Ivanhoe

Wilfred of Ivanhoe is a young Saxon knight of England whose father, Cedrick of Rotherwood, wishes his ward Rowena, of royal Saxon blood, to marry his distant relative, Athelstane of Coningsburgh, also of royal Saxon blood, in an attempt to overthrow the Normans and return the Saxons to the throne of England. Unfortunately, Wilfred falls in love with Rowena, so he is banished by Cedric and follows King Richard to the Crusades. As the book opens, Richard has been held for ransom in Austria, while Wilfred, returning home in disguise as a palmer on a pilgrimage, leads the Norman knight Brian de Bois-Guilbert to his father’s house for refuge in a storm. At a tournament, Wilfred defeats Bois-Guilbert. Isaac the Jew and his daughter Rebecca are also there, and Bois-Guilbert is smitten with her. Another Norman, Maurice de Bracy, also wants Rowena. The next day, in the tournament, Wilfred is wounded and is saved by a mysterious Black Knight who then disappears. Rebecca is a healer and tends to Wilfred’s wounds. As Isaac and Rebecca, with Wilfred secretly in their litter, meet up with Cedric and his party and start traveling together for safety, the whole group is captured by De Bracy and Bois-Guilbert and taken to the nearby castle, Torquilstone, of Reginald Front-de-Boeuf, still another Norman. Wamba and Gurth, Cedric’s servants who escaped capture, join forces with a large gang of outlaws led by Locksley (Robin Hood) and the Black Knight to besiege the castle. Front-de-Boeuf is killed and De Bracy surrenders to the Black Knight, who is revealed as King Richard, but Bois-Guilbert escapes with Rebecca to the Templar Preceptory of Templestowe. Ivanhoe comes to be Rebecca’s champion. In a joust, Ivanhoe is unhorsed, but Bois-Guilbert falls down dead. Richard arrives. Robin Hood follows and becomes a true follower of Richard. And Rowena marries Ivanhoe.
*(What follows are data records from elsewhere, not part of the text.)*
## LaAcNa2Se4 (P2/m)
DFT-PBEsol results
hole mass (harmonic mean over directions): 1.191 m_e
shear modulus (Hill average): 20.01 GPa
Young's modulus (Hill average): 50.24 GPa
Poisson's ratio (Hill average): 0.255
longitudinal speed of sound in a polycrystal: 3.400 km/s

## InZnY2 (Fm-3m), biaxially strained by +0.5% in the (110) plane
DFT-PBEsol results
density of states within about 0.2 eV of the Fermi level: 0.737 states/eV per atom
mean Fermi velocity: 3.122 10⁵ m/s
energy relative to the unstrained cell: 0.509 meV/atom
mean in-plane stress, positive in tension: 0.685 GPa

## Ga2ZnCuSr (I-4m2)
DFT-PBEsol results
remark: without LO-TO splitting
top optical phonon: 205 cm-1

## CsPd2H (Fd-3m)
DFT-PBEsol results
shear modulus (Hill average): 20.32 GPa
Young's modulus (Hill average): 55.42 GPa
elastic constant C11: 88.38 GPa
elastic constant C12: 57.48 GPa
elastic constant C44: 24.42 GPa

## Rb2TeBr3Cl3 (Cm)
PBEsol+D3(BJ) results
volume: 28.7 Å³/atom

## AgNa3Cl3Br (Pm-3m)
OFR2 results
energy of formation: -1.53 eV/atom

## YSeO3F (P21/m), uniaxial strain ε = -0.75% along [100]
GW (G₀W₀@r2SCAN) results
calculated smallest direct gap: 6.782 eV

## AlZnAsO (Pca21)
DFT-r2SCAN results
volume: 16.4 Å³/atom

## Ta2NaKO6 (Fm-3m)
MGGAC results
mean electron mass: 0.42 m_e

## ScYP2 (R-3m)
DFT-r2SCAN results
density: 3.898 g/cm³
mean distance to the nearest neighbour: 2.726 Å
lattice constant a: 3.896 Å
lattice constant c: 19.04 Å
mean distance from the P site to its 6 nearest neighbours: 2.754 Å

## K2ThBr6 (P-31m)
PET-OMat-S+D3(BJ) (machine-learned potential) results
volume: 39.4 Å³/atom

## In2Zn2LaBa (P-3m1)
r2SCAN-L results
energy of formation: -0.50 eV/atom

## Pt2CuAl (Pmmm)
TM results
energy of formation: -0.67 eV/atom

## BiIn4Sb3 (I4mm)
DFT-PBEsol results
density: 7.660 g/cm³
mean distance to the nearest neighbour: 3.019 Å
lattice constant a: 6.816 Å
lattice constant c: 9.646 Å
mean distance from Bi to its 4 nearest neighbours: 3.074 Å
mean distance from Sb to its 4 nearest neighbours: 3.013 Å

## SiGeO4 (P1), +1% biaxial strain in (100), no Poisson relaxation
DFT-HSE06 results
calculated band gap: 6.38 eV

## In2SrP2 (R-3m)
DFT-HSE06 results
calculated smallest direct gap: 0.881 eV

## SnMgPb2Te4 (P2/m)
DFT-r2SCAN results
remark: doubtful
mean electron mass: 0.23 m_e

## AuSn3N (Pm-3m)
MACE-MPA-0 (machine-learned potential) results
lowest optical phonon at the zone centre (negative if imaginary): -243.5 cm⁻¹

## AlIrZrMg (F-43m)
DFT (LDA) results
hole mass (harmonic mean over directions): 0.609 m_e
shear modulus (Hill average): 66.56 GPa
Young's modulus (Hill average): 175.1 GPa
elastic constant C11: 202.8 GPa
elastic constant C12: 135.9 GPa

## SrY2O4 (strontium yttrium oxide) (Fd-3m)
DFT-HSE06 results
energy of formation: -3.46 eV/atom

## CdTiSeO6 (P312)
mTASK results
calculated band gap: 2.97 eV

## Au2Ni (I4/mmm)
PBEsol+DMFT results
largest lasting moment of a d shell in the paramagnet: 0.412 μB
largest instantaneous moment of a d shell: 1.008 μB
mass enhancement of the quasiparticles: 2.322

## Fe2LaGe2 (I4/mmm), uniaxial strain ε = -0.8% along [100]
optB86b-vdW results
calculated band gap: 0.00 eV
lab value: unstrained Fe2LaGe2 (I4/mmm): band gap = 0 eV (a metal, no gap)

## Ta3Si (I4/mmm)
vdW-DF-cx results
energy of formation: -0.09 eV/atom
lab value: Ta3Si (P42/n): formation enthalpy = -154 kJ/mol (298 K)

Scott is called the father of the historical novel, and there is a great deal of good historical background about medieval England presented in the book. Ivanhoe is sometimes given credit for helping to increase popular interest in the Middle Ages in nineteenth century Europe and America. Also, the character that Scott gave to Robin Hood in Ivanhoe helped shape the modern notion of this figure as a cheery noble outlaw. There is hardly anything objectionable in the book from a moral standpoint–very few instances of what might be considered cursing or taking the Lord’s name in vain, and several references to drinking alcoholic beverages. It is generally said that most readers are disappointed that Ivanhoe does not marry the noble Rebecca, but Rowena is no slouch herself. Both women are true heroines who refuse to compromise their principles even in some very tough circumstances. From a literary standpoint, the book is long, but not as complex as later Victorian novels and the story is interestingly told, although there are places where some might wish that things moved along a little more quickly. All in all, I enjoyed it.